◆ **WORK ORDER**
Below are the entries to work from; restate word for word the portion that opens with the line containing "ScB3N4 [P-43m] by" and closes with the line containing "SrPb2SnTe3S [Pm, No.", keeping both.
----- RECORDS SHOWN
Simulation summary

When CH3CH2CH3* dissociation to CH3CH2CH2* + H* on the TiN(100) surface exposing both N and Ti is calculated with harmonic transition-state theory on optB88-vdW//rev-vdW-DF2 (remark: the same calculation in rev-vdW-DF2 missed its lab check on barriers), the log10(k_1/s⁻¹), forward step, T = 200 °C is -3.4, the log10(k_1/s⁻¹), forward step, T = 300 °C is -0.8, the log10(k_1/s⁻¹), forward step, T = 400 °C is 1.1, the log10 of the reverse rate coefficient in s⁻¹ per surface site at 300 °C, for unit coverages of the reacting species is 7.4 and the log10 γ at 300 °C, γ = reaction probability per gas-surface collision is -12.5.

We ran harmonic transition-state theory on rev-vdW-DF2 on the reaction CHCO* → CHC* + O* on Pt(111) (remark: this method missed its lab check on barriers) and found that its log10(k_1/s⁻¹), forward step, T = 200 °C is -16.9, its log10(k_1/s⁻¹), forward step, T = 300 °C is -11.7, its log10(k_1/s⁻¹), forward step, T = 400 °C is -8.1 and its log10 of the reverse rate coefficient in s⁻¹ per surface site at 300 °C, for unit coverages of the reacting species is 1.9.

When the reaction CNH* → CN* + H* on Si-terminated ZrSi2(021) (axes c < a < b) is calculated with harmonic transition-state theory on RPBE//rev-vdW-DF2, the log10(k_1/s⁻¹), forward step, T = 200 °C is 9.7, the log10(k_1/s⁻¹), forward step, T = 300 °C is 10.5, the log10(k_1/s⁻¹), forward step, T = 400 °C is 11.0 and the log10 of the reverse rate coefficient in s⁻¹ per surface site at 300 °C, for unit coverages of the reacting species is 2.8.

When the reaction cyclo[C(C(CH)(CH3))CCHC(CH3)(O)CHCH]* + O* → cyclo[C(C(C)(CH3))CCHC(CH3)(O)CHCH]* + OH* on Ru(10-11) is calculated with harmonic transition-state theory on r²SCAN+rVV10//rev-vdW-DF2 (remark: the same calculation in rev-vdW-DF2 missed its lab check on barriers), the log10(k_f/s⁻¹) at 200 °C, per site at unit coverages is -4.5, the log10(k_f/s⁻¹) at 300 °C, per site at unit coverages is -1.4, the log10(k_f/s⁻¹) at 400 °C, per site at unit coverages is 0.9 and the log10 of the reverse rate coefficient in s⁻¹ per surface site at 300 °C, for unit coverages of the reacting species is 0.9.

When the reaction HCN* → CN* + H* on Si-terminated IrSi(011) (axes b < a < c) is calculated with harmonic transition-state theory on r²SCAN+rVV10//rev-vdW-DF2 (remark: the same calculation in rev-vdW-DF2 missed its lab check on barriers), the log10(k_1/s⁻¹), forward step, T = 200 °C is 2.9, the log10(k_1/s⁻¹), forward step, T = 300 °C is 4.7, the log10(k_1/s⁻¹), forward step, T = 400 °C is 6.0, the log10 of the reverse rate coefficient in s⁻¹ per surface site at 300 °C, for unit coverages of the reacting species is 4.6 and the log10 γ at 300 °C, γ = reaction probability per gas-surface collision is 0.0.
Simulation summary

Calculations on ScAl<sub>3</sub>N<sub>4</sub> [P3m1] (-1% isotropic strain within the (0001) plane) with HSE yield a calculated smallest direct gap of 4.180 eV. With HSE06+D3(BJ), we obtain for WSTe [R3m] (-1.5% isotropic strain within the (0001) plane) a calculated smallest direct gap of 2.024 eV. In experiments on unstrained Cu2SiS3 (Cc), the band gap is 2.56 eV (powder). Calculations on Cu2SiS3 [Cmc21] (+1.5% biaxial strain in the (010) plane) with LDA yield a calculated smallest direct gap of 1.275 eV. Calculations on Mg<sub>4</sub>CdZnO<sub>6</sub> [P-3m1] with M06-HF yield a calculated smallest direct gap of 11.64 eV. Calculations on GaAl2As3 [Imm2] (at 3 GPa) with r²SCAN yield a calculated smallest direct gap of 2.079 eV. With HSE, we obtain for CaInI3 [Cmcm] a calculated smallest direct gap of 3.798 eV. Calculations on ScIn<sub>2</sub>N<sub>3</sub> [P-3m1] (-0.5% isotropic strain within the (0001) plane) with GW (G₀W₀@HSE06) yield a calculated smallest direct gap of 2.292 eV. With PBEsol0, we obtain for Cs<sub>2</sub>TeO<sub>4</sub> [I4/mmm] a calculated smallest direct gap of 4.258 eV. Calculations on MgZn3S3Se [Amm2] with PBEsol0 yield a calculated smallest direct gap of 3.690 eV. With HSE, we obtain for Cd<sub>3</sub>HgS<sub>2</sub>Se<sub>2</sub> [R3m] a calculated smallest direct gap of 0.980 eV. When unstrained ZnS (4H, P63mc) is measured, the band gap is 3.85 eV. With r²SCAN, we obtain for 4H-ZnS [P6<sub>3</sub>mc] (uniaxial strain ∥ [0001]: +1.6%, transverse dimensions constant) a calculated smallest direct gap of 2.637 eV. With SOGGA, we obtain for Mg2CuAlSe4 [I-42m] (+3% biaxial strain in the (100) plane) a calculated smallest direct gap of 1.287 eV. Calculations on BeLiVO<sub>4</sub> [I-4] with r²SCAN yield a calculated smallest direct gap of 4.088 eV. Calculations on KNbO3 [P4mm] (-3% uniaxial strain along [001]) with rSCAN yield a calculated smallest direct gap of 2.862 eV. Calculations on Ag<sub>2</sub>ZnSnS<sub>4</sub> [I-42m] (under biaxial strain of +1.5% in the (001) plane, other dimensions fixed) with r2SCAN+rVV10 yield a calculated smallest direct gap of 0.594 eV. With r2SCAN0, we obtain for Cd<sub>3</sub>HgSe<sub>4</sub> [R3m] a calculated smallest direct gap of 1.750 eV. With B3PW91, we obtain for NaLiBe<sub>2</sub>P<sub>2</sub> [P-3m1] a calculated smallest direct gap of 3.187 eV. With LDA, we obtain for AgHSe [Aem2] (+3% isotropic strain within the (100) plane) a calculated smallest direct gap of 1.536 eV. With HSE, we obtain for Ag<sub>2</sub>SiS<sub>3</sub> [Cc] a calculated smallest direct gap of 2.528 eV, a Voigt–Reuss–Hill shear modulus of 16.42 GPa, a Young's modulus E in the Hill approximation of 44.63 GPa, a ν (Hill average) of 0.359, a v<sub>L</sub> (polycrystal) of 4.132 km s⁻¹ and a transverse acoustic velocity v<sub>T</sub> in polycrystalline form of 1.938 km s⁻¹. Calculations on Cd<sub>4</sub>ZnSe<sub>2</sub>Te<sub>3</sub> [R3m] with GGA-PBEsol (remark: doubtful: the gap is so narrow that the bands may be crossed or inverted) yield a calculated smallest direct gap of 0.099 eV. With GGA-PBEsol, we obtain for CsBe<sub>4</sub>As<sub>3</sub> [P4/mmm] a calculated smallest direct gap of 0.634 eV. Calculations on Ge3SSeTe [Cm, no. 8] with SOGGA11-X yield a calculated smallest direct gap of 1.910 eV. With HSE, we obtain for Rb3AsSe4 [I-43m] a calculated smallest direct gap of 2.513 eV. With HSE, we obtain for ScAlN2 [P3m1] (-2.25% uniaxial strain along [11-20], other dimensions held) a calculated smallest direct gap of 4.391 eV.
----------
----- RECORDS SHOWN
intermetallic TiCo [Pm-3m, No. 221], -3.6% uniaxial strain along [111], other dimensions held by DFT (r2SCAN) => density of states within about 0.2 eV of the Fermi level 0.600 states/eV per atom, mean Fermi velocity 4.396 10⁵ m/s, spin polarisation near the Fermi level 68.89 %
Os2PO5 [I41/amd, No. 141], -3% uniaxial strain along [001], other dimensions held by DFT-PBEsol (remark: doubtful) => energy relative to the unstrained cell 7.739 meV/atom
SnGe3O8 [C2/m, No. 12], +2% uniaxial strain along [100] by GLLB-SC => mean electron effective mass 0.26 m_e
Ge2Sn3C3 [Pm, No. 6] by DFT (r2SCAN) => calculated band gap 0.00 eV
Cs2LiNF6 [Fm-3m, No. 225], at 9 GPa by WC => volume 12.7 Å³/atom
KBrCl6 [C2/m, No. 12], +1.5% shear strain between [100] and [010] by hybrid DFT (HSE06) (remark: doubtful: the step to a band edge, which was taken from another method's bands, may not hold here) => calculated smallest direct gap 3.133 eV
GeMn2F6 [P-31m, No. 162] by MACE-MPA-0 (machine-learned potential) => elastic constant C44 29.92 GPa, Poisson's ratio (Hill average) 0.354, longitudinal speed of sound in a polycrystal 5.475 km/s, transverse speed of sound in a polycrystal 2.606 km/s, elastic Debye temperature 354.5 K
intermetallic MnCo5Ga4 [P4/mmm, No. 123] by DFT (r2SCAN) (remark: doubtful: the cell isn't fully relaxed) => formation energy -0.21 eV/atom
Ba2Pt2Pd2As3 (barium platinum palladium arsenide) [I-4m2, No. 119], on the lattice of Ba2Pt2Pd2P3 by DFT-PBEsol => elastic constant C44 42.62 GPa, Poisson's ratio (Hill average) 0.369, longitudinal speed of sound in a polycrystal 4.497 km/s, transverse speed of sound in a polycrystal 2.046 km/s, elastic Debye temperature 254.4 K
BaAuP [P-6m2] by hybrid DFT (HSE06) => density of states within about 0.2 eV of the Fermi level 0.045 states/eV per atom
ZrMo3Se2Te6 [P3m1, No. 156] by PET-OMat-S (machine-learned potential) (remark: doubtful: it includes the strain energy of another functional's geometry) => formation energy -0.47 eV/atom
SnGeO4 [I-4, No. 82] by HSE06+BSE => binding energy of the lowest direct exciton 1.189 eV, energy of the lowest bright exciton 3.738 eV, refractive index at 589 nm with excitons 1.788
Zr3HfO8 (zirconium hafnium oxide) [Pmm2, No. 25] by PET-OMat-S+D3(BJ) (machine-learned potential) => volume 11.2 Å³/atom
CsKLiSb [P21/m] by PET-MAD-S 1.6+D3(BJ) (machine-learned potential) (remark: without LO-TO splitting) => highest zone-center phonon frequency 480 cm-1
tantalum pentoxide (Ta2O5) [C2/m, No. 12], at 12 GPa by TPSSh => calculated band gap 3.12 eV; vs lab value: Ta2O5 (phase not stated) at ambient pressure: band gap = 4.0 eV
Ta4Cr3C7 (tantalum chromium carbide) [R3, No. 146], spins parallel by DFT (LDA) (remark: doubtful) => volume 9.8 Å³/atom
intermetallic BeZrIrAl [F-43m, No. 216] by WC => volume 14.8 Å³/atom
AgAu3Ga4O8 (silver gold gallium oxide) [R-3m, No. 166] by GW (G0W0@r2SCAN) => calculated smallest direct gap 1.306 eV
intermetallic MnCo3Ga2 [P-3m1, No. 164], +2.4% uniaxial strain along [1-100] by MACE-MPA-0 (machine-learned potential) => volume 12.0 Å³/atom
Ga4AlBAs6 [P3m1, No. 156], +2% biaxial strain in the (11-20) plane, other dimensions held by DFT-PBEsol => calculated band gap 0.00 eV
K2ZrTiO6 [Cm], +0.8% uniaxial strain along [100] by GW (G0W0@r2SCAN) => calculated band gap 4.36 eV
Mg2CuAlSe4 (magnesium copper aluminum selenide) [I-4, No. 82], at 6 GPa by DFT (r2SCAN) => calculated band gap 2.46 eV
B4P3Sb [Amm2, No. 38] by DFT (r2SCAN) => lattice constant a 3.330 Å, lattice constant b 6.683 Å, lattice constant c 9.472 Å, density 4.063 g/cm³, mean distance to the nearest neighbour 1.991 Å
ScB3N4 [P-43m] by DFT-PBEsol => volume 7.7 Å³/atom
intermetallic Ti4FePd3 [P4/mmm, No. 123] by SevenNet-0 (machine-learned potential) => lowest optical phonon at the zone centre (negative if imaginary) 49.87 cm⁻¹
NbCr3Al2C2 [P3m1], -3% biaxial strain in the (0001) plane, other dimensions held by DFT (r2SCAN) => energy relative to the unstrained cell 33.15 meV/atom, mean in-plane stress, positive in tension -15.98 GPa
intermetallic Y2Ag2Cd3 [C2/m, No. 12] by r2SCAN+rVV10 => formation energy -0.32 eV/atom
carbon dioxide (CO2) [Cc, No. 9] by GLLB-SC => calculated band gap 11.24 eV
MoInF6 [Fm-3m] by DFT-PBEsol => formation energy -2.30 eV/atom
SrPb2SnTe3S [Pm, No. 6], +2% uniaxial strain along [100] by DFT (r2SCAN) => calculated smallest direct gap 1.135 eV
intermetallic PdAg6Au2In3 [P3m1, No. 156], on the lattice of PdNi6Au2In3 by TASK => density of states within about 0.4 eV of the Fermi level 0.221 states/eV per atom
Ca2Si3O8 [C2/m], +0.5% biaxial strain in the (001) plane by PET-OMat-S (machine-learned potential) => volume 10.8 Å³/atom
----------
----- RECORDS SHOWN
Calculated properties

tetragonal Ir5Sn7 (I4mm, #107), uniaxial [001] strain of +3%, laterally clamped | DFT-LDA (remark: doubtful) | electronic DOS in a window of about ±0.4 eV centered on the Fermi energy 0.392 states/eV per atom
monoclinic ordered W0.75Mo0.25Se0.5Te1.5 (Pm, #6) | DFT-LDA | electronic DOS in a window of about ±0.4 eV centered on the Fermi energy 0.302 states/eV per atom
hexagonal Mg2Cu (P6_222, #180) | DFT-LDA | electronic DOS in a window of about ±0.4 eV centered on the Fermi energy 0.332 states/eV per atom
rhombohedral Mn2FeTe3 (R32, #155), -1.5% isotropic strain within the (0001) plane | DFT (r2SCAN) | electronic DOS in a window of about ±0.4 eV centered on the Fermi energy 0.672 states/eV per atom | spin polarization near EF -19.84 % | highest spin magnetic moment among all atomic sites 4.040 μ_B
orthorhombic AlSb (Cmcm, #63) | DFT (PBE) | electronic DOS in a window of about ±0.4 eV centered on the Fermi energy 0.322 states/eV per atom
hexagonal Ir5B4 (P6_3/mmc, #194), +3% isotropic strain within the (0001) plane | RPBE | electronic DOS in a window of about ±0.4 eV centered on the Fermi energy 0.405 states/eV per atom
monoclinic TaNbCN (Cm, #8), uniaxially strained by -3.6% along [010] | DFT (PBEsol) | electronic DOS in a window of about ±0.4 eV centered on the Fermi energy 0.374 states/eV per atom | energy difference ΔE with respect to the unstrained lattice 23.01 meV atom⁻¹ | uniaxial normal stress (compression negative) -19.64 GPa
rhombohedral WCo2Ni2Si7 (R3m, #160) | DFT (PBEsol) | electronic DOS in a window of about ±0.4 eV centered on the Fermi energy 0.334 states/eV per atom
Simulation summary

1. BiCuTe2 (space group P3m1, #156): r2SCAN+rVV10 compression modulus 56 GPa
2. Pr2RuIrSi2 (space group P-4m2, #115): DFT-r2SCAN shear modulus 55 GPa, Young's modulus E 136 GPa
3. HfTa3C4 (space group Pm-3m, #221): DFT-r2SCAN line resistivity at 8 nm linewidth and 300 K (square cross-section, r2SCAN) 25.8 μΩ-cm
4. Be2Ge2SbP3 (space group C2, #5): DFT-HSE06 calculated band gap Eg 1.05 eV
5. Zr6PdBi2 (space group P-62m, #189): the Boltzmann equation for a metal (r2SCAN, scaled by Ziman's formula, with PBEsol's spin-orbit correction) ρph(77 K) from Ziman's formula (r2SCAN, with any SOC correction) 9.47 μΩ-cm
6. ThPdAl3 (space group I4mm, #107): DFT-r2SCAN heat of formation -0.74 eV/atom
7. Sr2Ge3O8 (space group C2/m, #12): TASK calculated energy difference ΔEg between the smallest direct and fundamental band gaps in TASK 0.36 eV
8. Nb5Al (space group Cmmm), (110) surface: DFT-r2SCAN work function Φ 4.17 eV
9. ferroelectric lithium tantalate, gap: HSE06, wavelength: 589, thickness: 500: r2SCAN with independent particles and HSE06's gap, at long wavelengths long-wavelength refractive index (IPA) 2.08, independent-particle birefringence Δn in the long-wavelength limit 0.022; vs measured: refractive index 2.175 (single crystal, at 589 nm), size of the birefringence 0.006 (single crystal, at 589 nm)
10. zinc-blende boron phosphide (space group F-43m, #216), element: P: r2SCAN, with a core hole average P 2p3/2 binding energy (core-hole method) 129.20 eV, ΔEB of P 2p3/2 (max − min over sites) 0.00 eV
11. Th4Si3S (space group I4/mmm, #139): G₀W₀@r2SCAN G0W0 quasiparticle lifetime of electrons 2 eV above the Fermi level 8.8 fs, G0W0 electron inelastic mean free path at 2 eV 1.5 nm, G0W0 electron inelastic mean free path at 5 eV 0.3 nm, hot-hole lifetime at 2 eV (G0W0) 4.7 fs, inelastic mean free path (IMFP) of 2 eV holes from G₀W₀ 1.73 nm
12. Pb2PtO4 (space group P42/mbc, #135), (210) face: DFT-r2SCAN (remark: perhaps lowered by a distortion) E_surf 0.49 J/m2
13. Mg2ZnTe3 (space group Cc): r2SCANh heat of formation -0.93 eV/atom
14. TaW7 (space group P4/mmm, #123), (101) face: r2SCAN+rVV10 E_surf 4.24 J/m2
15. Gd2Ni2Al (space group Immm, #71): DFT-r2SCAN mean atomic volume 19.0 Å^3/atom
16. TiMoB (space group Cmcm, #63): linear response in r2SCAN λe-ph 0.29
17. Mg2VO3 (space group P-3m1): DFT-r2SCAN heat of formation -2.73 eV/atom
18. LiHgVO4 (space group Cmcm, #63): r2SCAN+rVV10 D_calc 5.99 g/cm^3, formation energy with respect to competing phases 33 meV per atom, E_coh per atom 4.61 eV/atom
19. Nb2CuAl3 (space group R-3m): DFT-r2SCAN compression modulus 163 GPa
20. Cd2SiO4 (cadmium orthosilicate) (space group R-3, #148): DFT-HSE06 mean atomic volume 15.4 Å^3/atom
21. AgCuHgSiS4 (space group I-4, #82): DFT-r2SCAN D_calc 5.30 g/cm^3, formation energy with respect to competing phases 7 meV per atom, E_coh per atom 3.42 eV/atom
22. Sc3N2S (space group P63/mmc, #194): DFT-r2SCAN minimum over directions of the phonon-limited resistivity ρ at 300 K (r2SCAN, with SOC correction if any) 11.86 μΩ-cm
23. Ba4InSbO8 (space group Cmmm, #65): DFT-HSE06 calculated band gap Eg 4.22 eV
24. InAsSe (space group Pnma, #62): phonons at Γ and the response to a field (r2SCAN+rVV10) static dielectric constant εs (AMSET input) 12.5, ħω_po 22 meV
----------
◆ **TASK RESPONSE**
ScB3N4 [P-43m] by DFT-PBEsol => volume 7.7 Å³/atom
intermetallic Ti4FePd3 [P4/mmm, No. 123] by SevenNet-0 (machine-learned potential) => lowest optical phonon at the zone centre (negative if imaginary) 49.87 cm⁻¹
NbCr3Al2C2 [P3m1], -3% biaxial strain in the (0001) plane, other dimensions held by DFT (r2SCAN) => energy relative to the unstrained cell 33.15 meV/atom, mean in-plane stress, positive in tension -15.98 GPa
intermetallic Y2Ag2Cd3 [C2/m, No. 12] by r2SCAN+rVV10 => formation energy -0.32 eV/atom
carbon dioxide (CO2) [Cc, No. 9] by GLLB-SC => calculated band gap 11.24 eV
MoInF6 [Fm-3m] by DFT-PBEsol => formation energy -2.30 eV/atom
SrPb2SnTe3S [Pm, No. 6], +2% uniaxial strain along [100] by DFT (r2SCAN) => calculated smallest direct gap 1.135 eV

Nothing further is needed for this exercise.